Kinetic Control of Anisotropic Grain Growth in Ni‐Rich Layered Cathodes

Abstract The particle morphology governed by anisotropic grain growth of Ni‐rich layered oxide cathodes plays a crucial role in electrochemical stability and can be tuned via element doping during the high‐temperature lithiation process. However, the fundamental impact of dopants on the anisotropic grain growth kinetics remains unclear. Herein, this work systematically investigates how dopants with different valences (Mg 2+ , Al 3+ , Zr 4+ , Ta 5+ , and Mo 6+ ) affect the anisotropic grain growth during the high‐temperature lithiation process. The findings demonstrate that the grain growth rate along the [104] and [110] directions is initially faster, followed by a higher growth rate along the [003] direction. The coarsening exponents n for the grain growth (along the [003], [104], and [110] directions) with low‐valence ions (Mg 2+ , Al 3+ ) dopants are approximately equal to 2, indicating that the grain growth depends solely on short‐range diffusion at the grain boundary.
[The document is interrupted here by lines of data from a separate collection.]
| compound | symmetry | case | theory | E_f [eV] |
|---|---|---|---|---|
| As4Ba3Cu2Sn2 | C2/m | V_Ba^0 center, Ba-rich limit | ML-DFT-r2SCAN | 3.63 |
| low-temperature argyrodite Ag8Se6Sn | - | V_Se^0 center, Se-rich limit | ML-DFT-HSE06 | 1.23 |
| CInPbZr2 | P-3m1 | V_Zr^0 center, Zr-rich limit | ML-DFT-r2SCAN | 3.55 |
| MgV2O6 (magnesium metavanadate) | P-1 | Vac_Mg^0 center, Mg-rich limit | ML-r²SCAN+U | 9.70 |
| C14H20O6 | P-1 | neutral O vacancy, O-rich | ML-r²SCAN+rVV10 | 2.56 |
| B2Be2O5 | Ima2 | V_Be^0 center, Be-rich limit | ML-DFT-r2SCAN | 8.59 |
| Rh3Ti | Pm-3m | V_Rh^0 center, Rh-rich limit | ML-DFT-r2SCAN | 2.59 |
| CSbZr6 | P-31c | V_Sb^0 center, Sb-rich limit | ML-DFT-r2SCAN | 4.09 |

Ir4ON3 (Pm-3m), N and O on each other's sites, charge: 0 by ML-r²SCAN → energy to exchange two nearby atoms -0.1 eV
PdCa3Sr3O8 (Fm-3m, no. 225) by ML-r²SCAN, quasi-harmonic to first order → mean linear thermal expansion at 300 K by r2SCAN 11 10⁻⁶/K
Nb2LiNaS4 (C2/m, no. 12), (10-1) surface plane by ML-r²SCAN+rVV10 → ionization energy 4.0 eV
Y2Ge2O7 (Pm), O migration by the vacancy mechanism, charge: -2, path: the easiest by ML-r²SCAN on a learned potential's paths → migration barrier 0.6 eV
KNdS2O8 (C2/m, no. 12), neutral V_O defect, under oxygen-rich conditions by ML-r²SCAN → formation energy 2.9 eV
amorphous Sb26Se10Te64 by ML-r²SCAN+D3 (remark: a learned potential made the glass) → formation energy 0.0 eV/atom
TaCa3NaO6 (R-3c, no. 167) by ML-r²SCAN → bulk modulus 107 GPa
Zn2CuNi6 (C2/m, no. 12) by ML-r²SCAN → estimated band gap 0.0 eV
Zn3Au2La3 (P1, no. 1) by ML-r²SCAN → estimated band gap 0.0 eV
Sn(100) on PtSi(210) (MnP structure) by ML-r²SCAN+rVV10 (remark: this method failed a lab check) → work of separation 1.6 J/m²
BiSn2Cu3S5 (R3m, no. 160) by ML-HSE06 → estimated band gap 1.1 eV
Pd4SrSi (P-4, no. 81), (120) surface plane by ML-r²SCAN → surface energy 1.2 J/m2
Zr4Bi4BaO15 (Cc, no. 9) by ML-r²SCAN → bulk modulus 86 GPa
Cr9Mn6Ta5 (Cmme, no. 67) by ML-PBEsol → bulk modulus 267 GPa
In0.3125Ga0.6875As/In0.3125Al0.25Ga0.4375As on In0.625Al0.375As(001) by ML-HSE06 + SOC (remark: this method failed a lab check) → hole barrier from the first layer into the second 0.1 eV
Ga21Al3KCs7 (I-4m2, no. 119) by ML-DD-RSH-CAM with spin-orbit coupling → estimated band gap 0.6 eV
Mg15Te4Se11 (P3m1, no. 156), (11-20) surface plane by ML-r²SCAN → ionization energy 5.6 eV
NiNd4Si3O13 (P6_3, no. 173), (20-21) surface plane by ML-r²SCAN (remark: 4f levels left out) → ionization energy 5.5 eV
MgS/Zn0.4375Cd0.1875Mg0.375S0.375Se0.625, (001) orientation, at the in-plane lattice constant of Zn0.625Cd0.375Se by ML-HSE06 + SOC (remark: this method failed a lab check) → hole barrier from the first layer into the second -1.1 eV
NbSr2O3N (Cmcm, no. 63), (100) surface plane, from the bulk band edges by ML-r²SCAN → ionization energy 2.9 eV
amorphous As18Se39Te43 by ML-r²SCAN+rVV10 (remark: a learned potential made the glass) → density 5.1 g/cm³
AlB2 (10-12) (P6/mmm) on a NiF2 (100) (P4_2/mnm) substrate by ML-r²SCAN+rVV10 (remark: this method failed a lab check) → work of separation 1.5 J/m²
amorphous SiAlLaOxNy (Si:Al:La = 54:40:6, O:N = 71:29) by an ML model of a learned potential → density 3.0 g/cm³
monolayer ZrS2 on ZrSiTe by ML-r²SCAN+rVV10 with HSE06 band edges (remark: this method failed a lab check) → electron barrier 0.3 eV
amorphous TaYAlOxNy (Ta:Y:Al = 68:26:6, O:N = 62:38) by ML-r²SCAN with HSE06's shift (remark: a learned potential made the glass; this method failed a lab check) → estimated Tauc gap 3.5 eV
Gd2O5Sn (Cmcm, no. 63), (110) surface plane by ML-r²SCAN → ionization energy 5.9 eV
Al2AgF7 (Imma, no. 74), H_i defect by ML-HSE06 (remark: further charges may be stable) → transition level above valence band (+1/0) 3.5 eV
PtNaAtO6 (P312, no. 149) by ML-r²SCAN → electronic permittivity 6.0
Cr2TaSb6S3 (I2_12_12_1, no. 24) by ML-r²SCAN → estimated band gap 0.0 eV
Tl (0001) coating on B-terminated rhombohedral MoB2-type MoB2 (0001) by ML-r²SCAN+rVV10 (remark: this method failed a lab check) → work of separation 1.5 J/m²
Cd3Cs2Te4 (Pnma, no. 62) by ML-r²SCAN+rVV10 → formation energy -0.9 eV/atom
BaLuSe2 (C2/c) by ML-r²SCAN → shear modulus 33 GPa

Interestingly, the n value along the [003] direction enlarges with an increase in valence. Notably, the higher valence of Mo 6+ results in a significant elevation of the exponent n along the [003] direction to 4.5, indicating a strong pinning effect due to Mo 6+ segregation at the grain boundary. This pinning impedes grain boundary migration, inhibits grain coarsening, and effectively enhances cycle stability.